LEARNING TO JOINTLY SHARE AND PRUNE WEIGHTS FOR GROUNDING BASED VISION AND LANGUAGE MODELS

Abstract

Transformers have been successful in processing different data modalities, such as language and image data, which could use transformers with similar architectures to achieve good performance. Leveraging this observation, we propose weight sharing across two transformer backbones and within the same transformer backbone and pruning across two backbones in a unified framework. More specifically, we investigate weight sharing and pruning for two components of the transformers: (1) Multi-Head Attention (MSA) and ( 2) Feed-Forward Network (FFN) layers.

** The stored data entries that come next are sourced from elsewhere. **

Simulation summary

## PdIn (space group Pm3̄m)
rVV10 results
density of states N(E) averaged over approximately EF ± 0.2 eV: 0.404 states/eV per atom
Fermi-surface average of vF: 9.044 10⁵ m/s
direction-averaged Drude plasma frequency: 7.237 eV
intraband plasma frequency ωp (E ∥ ab): 7.236 eV
Drude plasma energy ħω_p along the c axis: 7.238 eV
⟨ρλ⟩ (orientational average): 9.202 10⁻¹⁶ Ω m²

## InAlNSb (space group P3m1)
PET-OMAD-S (machine-learned potential) results
lowest zone-centre optic mode frequency (negative when imaginary): 54.55 cm^-1

## Ga₂AlN₃ (space group P3m1)
GGA-PBE results
computed Eg: 2.34 eV
experiment: Ga2AlN3 (alloy, P63mc): band gap 4.09 eV (film, photoluminescence peak)

## MgHgS₂ (space group P4̄m2)
GGA-PBEsol results
mh* (harmonic average over directions): 0.343 m_0
Hill-averaged shear modulus GH: 16.69 GPa
polycrystalline Young's modulus (Hill): 45.73 GPa
second-order elastic constant C11: 90.11 GPa
second-order elastic constant C12: 38.85 GPa

## rock-salt ZnO (space group Fm-3m)
PBE0@PBE results
computed Eg: 3.41 eV
experiment: ZnO (phase not stated): band gap 3.2 eV (probably optical gap)

## rocksalt titanium monocarbide (space group Fm3̄m)
GGA-PBE results
density of states N(E) averaged over approximately EF ± 0.2 eV: 0.147 states/eV per atom
direction-averaged Drude plasma frequency: 3.594 eV
⟨ρλ⟩ (orientational average): 23.63 10⁻¹⁶ Ω m²

## ScP₂ (space group P6/mmm)
r²SCAN results
ρ0λ within the basal plane: 6.295 10⁻¹⁶ Ω m²
(ρλ)_c: 16.54 10⁻¹⁶ Ω m²

## NaCl-type sodium bromide
WC results
atomic volume: 26.3 Å³ per atom
experiment: volume 26.65 Å³/atom (305 K, diffraction)

## CdIn₂ (space group Fm3̄m)
r²SCAN results
K0: 41 GPa

## CaPb₃S₄ (space group Pm3̄m)
rev-vdW-DF2 results
mixing energy relative to CaS and PbS in the Fm3̄m structure: 23.75 meV atom⁻¹

## zincblende indium(III) phosphide (space group F4̄3m), under uniaxial strain of -2.4% in the [110] direction
GGA-PBE results
mh* (harmonic average over directions): 0.092 m_0
E_strain: 4.196 meV atom⁻¹
uniaxial stress σ (positive in tension): -2.106 GPa
experiment: unstrained InP (F-43m): hole mass 0.6 m_e (300 K)

## Sc₂AlN₃ (space group P3m1)
MACE-MPA-0 (machine-learned potential) results
atomic volume: 13.3 Å³ per atom

## B32 LiGa
r²SCAN results
atomic volume: 14.7 Å³ per atom
experiment: volume 14.54 Å³/atom (diffraction)

## barium metal (Ba) (space group Im3̄m), P = 6 GPa
GGA-PBEsol results
density of states N(E) averaged over approximately EF ± 0.2 eV: 1.122 states/eV per atom

## AlB2-type tantalum diboride
GGA-PBEsol results
remark: doubtful; without LO-TO splitting
ω_max(Γ): 824 cm^-1

## fluorite-type AuIn₂, (001) biaxial strain, ε∥ = +1.6%, ε⊥ = 0
GGA-PBEsol results
computed Eg: 0.00 eV
experiment: unstrained AuIn2 (Fm-3m): band gap 0 eV (a metal, no gap)

## antifluorite sodium telluride, under uniaxial strain of -1.6% in the [110] direction
GGA-PBEsol results
D_calc: 3.060 g/cm^3
average distance from each atom to its closest neighbor: 3.115 angstrom
shortest Te–X distance (X in the first shell): 3.115 angstrom
maximum distance from Te to its first-shell neighbors: 3.140 angstrom
mean ε_trans: 0.420 %
experiment: unstrained Na2Te (Fm-3m): density 2.9 g/cm³

## digallium triselenide (Ga₂Se₃) (space group R3̄c)
PET-OMAD-S (machine-learned potential) results
second-order elastic constant C44: 8.09 GPa
Voigt-Reuss-Hill Poisson ratio ν_VRH: 0.396
speed of sound (longitudinal, polycrystalline): 3.995 km s⁻¹
aggregate shear-wave velocity VS: 1.661 km s⁻¹
θD from elastic constants: 201.8 K

## B₂PSb (space group R3m), ε_biax = +2% in the (0001) plane
GW (G₀W₀@PBE) results
computed Eg: 1.01 eV

## hexagonal close-packed zirconium, under uniaxial strain of +2.4% in the [112̄0] direction
GGA-PBEsol results
mean ε_trans: -0.907 %

## TiMoC (space group I4̄m2)
PET-MAD-S 1.6 (machine-learned potential) results
second-order elastic constant C44: 87.22 GPa
Voigt-Reuss-Hill Poisson ratio ν_VRH: 0.273
speed of sound (longitudinal, polycrystalline): 7.032 km s⁻¹
aggregate shear-wave velocity VS: 3.931 km s⁻¹
θD from elastic constants: 556.0 K

## hcp Zn (space group P63/mmc)
WC results
density of states N(E) averaged over approximately EF ± 0.2 eV: 0.163 states/eV per atom
direction-averaged Drude plasma frequency: 9.360 eV
intraband plasma frequency ωp (E ∥ ab): 8.379 eV
Drude plasma energy ħω_p along the c axis: 11.06 eV
⟨ρλ⟩ (orientational average): 9.091 10⁻¹⁶ Ω m²
ρ0λ within the basal plane: 10.87 10⁻¹⁶ Ω m²
experiment: plasma energy 10 eV

## NbSiAs (space group P4/nmm), P = 4 GPa
GGA-PBEsol results
(ρλ)_c: 48.58 10⁻¹⁶ Ω m²

## CsCl-type CaPd (space group Pm-3m)
DFT-LDA results
remark: without LO-TO splitting
ω_max(Γ): 168 cm^-1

rhombohedral gallium aluminum oxide (GaAlO3) in R-3, #148, +1.5% biaxial strain in the (0001) plane, other dimensions held
functional: DFT (PBE)
mean distance to the nearest neighbour: 1.921 Å
shortest distance from O to its first shell of neighbours: 1.913 Å
longest distance from O to its first shell of neighbours: 2.154 Å

monoclinic calcium cadmium bromide (CaCdBr4) in P2/m, #10, -3% uniaxial strain along [001]
functional: PBE+D3(BJ)
static permittivity: 7.0

rhombohedral indium gallium aluminum phosphide (In3Ga2Al2P7) in R3m, #160
functional: PET-OMat-S (machine-learned potential)
bulk modulus: 69 GPa

hexagonal Lu-Fe-Sn compound LuFe6Sn6 in P6/mmm, #191
functional: DFT (PBE)
largest spin moment on one atom: 2.300 μB

trigonal WReS3Se in P3m1, #156
functional: PBE+D3(BJ)
energy of formation: -0.61 eV/atom

trigonal Sr3Al3Si2TaO14 in P321, #150
functional: SevenNet-l3i5+D3(BJ) (machine-learned potential)
shear modulus (Hill average): 51.71 GPa
Young's modulus (Hill average): 133.0 GPa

To jointly perform weight sharing and pruning, we propose to use a regularization term to align model weights and the desired structure during the multimodal pre-training step. The structure vectors of sharing and pruning are generated by using a hypernetwork, which can capture complex interactions between pruning and sharing across layers and modalities. We train the hypernetwork and model weights iteratively so that the learned structure evolves along with model weights. After minimizing the proposed objective in pre-training step, we perform weight sharing and pruning and fine-tune the compressed model on downstream tasks. Finally, we perform experiments on vision and language tasks, including Referring Expression Comprehension (REC), Visual Question Answering (VQA), and Object Detection using the state-of-the-art grounding based models: MDETR and GLIP. Our experiments show that we can compress these models by 35 -40% by sharing and pruning MSA and FFN weights without almost any loss in accuracy.

1. INTRODUCTION

The dominant architecture in natural language processing (NLP) is Transformer (Vaswani et al., 2017) . Besides NLP, recent advance in computer vision shows that transformer based model, like ViT (Dosovitskiy et al., 2021) or DeiT (Touvron et al., 2020) , can achieve similar or even better performance than convolutional neural networks (CNNs) on various tasks. As a result, it allows us to use architecturally similar models on cross-modal tasks with vision and language data. This setting naturally provides foundations to structurally share weights across different modalities. The advantage of weight sharing is that it encourages weight reuse and thus reduces the number of parameters while maintaining the model capacity to some extent. On the other hand, existing weight sharing techniques have some limitations. Most of them (Lee et al., 2021; You et al., 2022; Lan et al., 2019; Reid et al., 2021) use manually designed sharing rules to share a whole layer or block, largely restricting the flexibility of weight sharing. This reduced flexibility can lead to drastic performance drops. To maximally utilize model parameters, we propose to unify cross-modal sharing, layerwise sharing, and pruning, all in a single unified framework. Unlike previous works, the minimal structure of these operations is a weight vector instead of a whole layer or block, which drastically increases the flexibility of sharing and pruning. Also, to avoid using manually designed strategies, the positions of sharing and pruning are learned in an end-to-end differentiable manner.